SELECTED EXCERPT Start Marker
Sluicegates was a really important show, partly because it located a lot of the works that hadn't been seen for a long time and brought them together. The catalogue also introduced many people, for the first time, to Pailthorpe's article The Scientific Aspect of Surrealism, and also to some of her unpublished texts. What makes A Tale of Mother's Bones different from previous shows is that it substantially brings together the archive and the art works, and it also tells a story of their lives through their works. This required a big archival dig: finding the interpretations and matching them up to the paintings and drawings, and piecing together archival documents in order to tell their story from 1935 to 1971-72 (but also including a discussion of their childhoods and adult lives before they met one another).


Their interpretations are provocative and interesting, but you implied that at times they can be a distraction from what was really happening in the paintings, and in the artists' lives.

Having a questioning approach to the story that Pailthorpe and Mednikoff told about themselves and their art is, I think, really important, and it encourages viewers to spend more time with the works. It shouldn't be the case that the captions, and the artist's own psychoanalytic interpretations, flatten the meanings of their images. There's always more going on, and perhaps more going on than Pailthorpe and Mednikoff were aware of too.


One aspect to this might be their connection with Aleister Crowley the occultist, who like Pailthorpe, was brought up as a member of the Plymouth Brethren...

Yes, there is a tendency to see Pailthorpe and Mednikoff as isolated figures, but they met and corresponded with many people. Pailthorpe knew Crowley. Both Pailthorpe and Mednikoff were very interested in the occult. Although they become very deeply invested in thinking and reading about spirituality from the 1940s until their deaths in 1970-2, they were also exploring occult practices when in Cornwall in the 1930s. Here they went to séances, and Mednikoff writes that on one occasion he was told that he was an older spirit than Pailthorpe. I imagine this pleased him very much, because she was the more authoritative character of the two, so afterwards perhaps he felt he had a bit more of an upper hand!


It's easy to miss some of this context.

Well, for me, it is fascinating how Pailthorpe and Mednikoff sought (often with difficulty and not always with success) to fuse together surrealism with psychoanalysis and the occult. I discuss this in the catalogue, but I have much more to say here, and hope, after the exhibition, to write more about this.
 

You mention Cornwall. They worked in Port Isaac from 1935 (picture above left). Have you managed to visit? Have you worked out which house it was?

I know which house they lived in, although I haven't yet visited. I have seen many photographs of their time in Cornwall (a few can be seen in the catalogue for the show), and there are people around now who still remember them. I'd imagine they weren't easily forgotten!


And talking about bringing the archive and the work together, the archive is in Edinburgh, but where are the art works themselves? Are they widely dispersed?
SELECTED EXCERPT End Marker
> [WHAT IS NEEDED]
In the interview about Pailthorpe and Mednikoff, what does Mednikoff write that he was told at a séance in Cornwall?
SUPPLIED DATA Start Marker
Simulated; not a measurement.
{"formula": "MnTe2", "space_group": "Pnnm", "property": "phonon-limited electrical resistivity", "method": {"name": "An attempt at harmonic phonons and their coupling to each spin's electrons by linear response in PBEsol, without spin–orbit coupling, and then at the Boltzmann equation with the spins held as they came out, whose result our own script scales to the converged plasma energies", "program": "dft"}, "notes": ["Magnons and disorder of the spins are left out. They add to the resistivity and mix the two spins' currents, the more so the nearer the ordering temperature is, which isn't calculated here.", "These numbers are for spins that are held in order, which can itself make directions differ. If the real crystal orders only below 300 K, or not at all, then at 300 K its current isn't polarised, and any disordered moments may scatter more than the phonons do.", "It's in PBEsol since we don't run r²SCAN's linear response on magnets.", "The remaining notes are on the crystal's structure and ground state.", "r²SCAN can give a metal moments that are too large, or that the real one lacks, and can choose the wrong order.", "r²SCAN's large moments on Mn made several metals' volumes over 5% too large in our tests."], "caution": "Some of these results are doubtful; see the notes after them.", "values": {"resistivity_300K_microohm_cm": null}, "structure": {"cell": {"a": 5.733, "b": 6.959, "c": 4.289}, "sites": [["Mn", "2a", 0, 0, 0], ["Te", "4g", 0.1937, 0.3786, 0]], "relaxed_in": "r²SCAN", "starting_structure": "a calculated one from the Materials Cloud three-dimensional crystals database, as copied in the data set Massive Atomic Diversity"}, "ground_state": {"method": "r²SCAN", "program": "dft", "energy_above_hull_meV_per_atom": 26, "magnetic_order": "antiferromagnetic"}, "notes_on_the_results": {"notes": ["No value is given. PBEsol loses or turns 66% of its moments, so the response would be of another state than the ground state's. Either state may be the real one.", "PBEsol relaxes it to a rather different crystal. The run's numbers follow all the same. They may be far off.", "The DFT code relaxed the crystal again in PBEsol, starting from the ground state's magnetic order, where its volume is 25.7% smaller, its cell's proportions change by 10% and its atoms move by up to 0.20 Å. The moments within its atoms' spheres are 66% below the ground state's. Linear response gave its harmonic phonons and their coupling to each spin's electrons, on a mesh that stands for a supercell 11 Å wide.", "With the spins held as they came out, the Boltzmann equation gives a perfect crystal 60.7 μΩ cm from phonons at 300 K, as the inverse of its mean conductivity. It is 62.3 along a, 61.6 along b and 58.3 along c. The mean free path, weighted by the current, is 11.9 nm.", "Carriers, in PBEsol: those of each spin have a plasma energy of 1.22 eV and 0.11 states per eV per atom, with λ = 0.15 and λ_tr = 0.17. λ_tr counts each collision by how much it turns the current.", "By Ziman's formula, each spin's conductivity goes as its plasma energy squared over λ_tr. If only phonons scatter, and no collision flips a spin, the current's spin polarisation is then 0% in size in the mean over directions, and up to 30% along the best one. It has no sign, since neither spin is clearly the majority.", "By Drude's formula, the resistivity is scaled from the plasma energies on the Fermi surface's mesh to the converged ones. On half as many points along each axis of that mesh, it differs by up to 4%. For any spin that carries much of the current, the full mesh's density of states is within 3% of the converged one. The phonons' own mesh wasn't refined. At q = (0, 0, 0.5), q = (0, 0.5, 0), q = (0, 0.5, 0.5), q = (0.5, 0, 0.5), q = (0.5, 0.5, 0) and q = (0.5, 0.5, 0.5) in the reciprocal axes of the cell that is given, where a distortion would double the primitive cell, the phonons are merely interpolated, so an instability there could be missed.", "The remaining notes are on the crystal's structure and ground state.", "Another structure of this formula, a measured one (COD 1011352) in space group Pa-3, lies 26 meV per atom below the crystal."], "on_the_method": {"known_error": "It leaves out magnons and disorder of the spins, and in our tests it gave 0.24 to 0.79 times the measured resistivities of seven magnets that are ordered at 300 K, and Fe's current a polarisation of 21%, against 77% measured in a film (arXiv:2412.20531). Those runs had passed the checks that this one failed."}}, "run_times": {"this_property": ["PBEsol single point, 2 runs (6 atoms, spin-polarised): 7 s (48 k-points) and 27 s (672 k-points) on 4 vCPUs (AMD EPYC).", "PBEsol relaxation, 2 runs (6 atoms, spin-polarised): 10 s (280 k-points, 4 steps) and 18 s (224 k-points, 10 steps) on 16 vCPUs (AMD EPYC).", "PBEsol DFPT electron–phonon coupling with its ground state and Boltzmann resistivity (6 atoms, 324 k-points, 12-point q-mesh, 6,144-point fine k- and q-mesh, spin-polarised): 12 min on 60 vCPUs (AMD EPYC).", "Together these used 12 vCPU-hours."]}}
SUPPLIED DATA End Marker
> [YOUR RESPONSE]
He was told that he was an older spirit than Pailthorpe.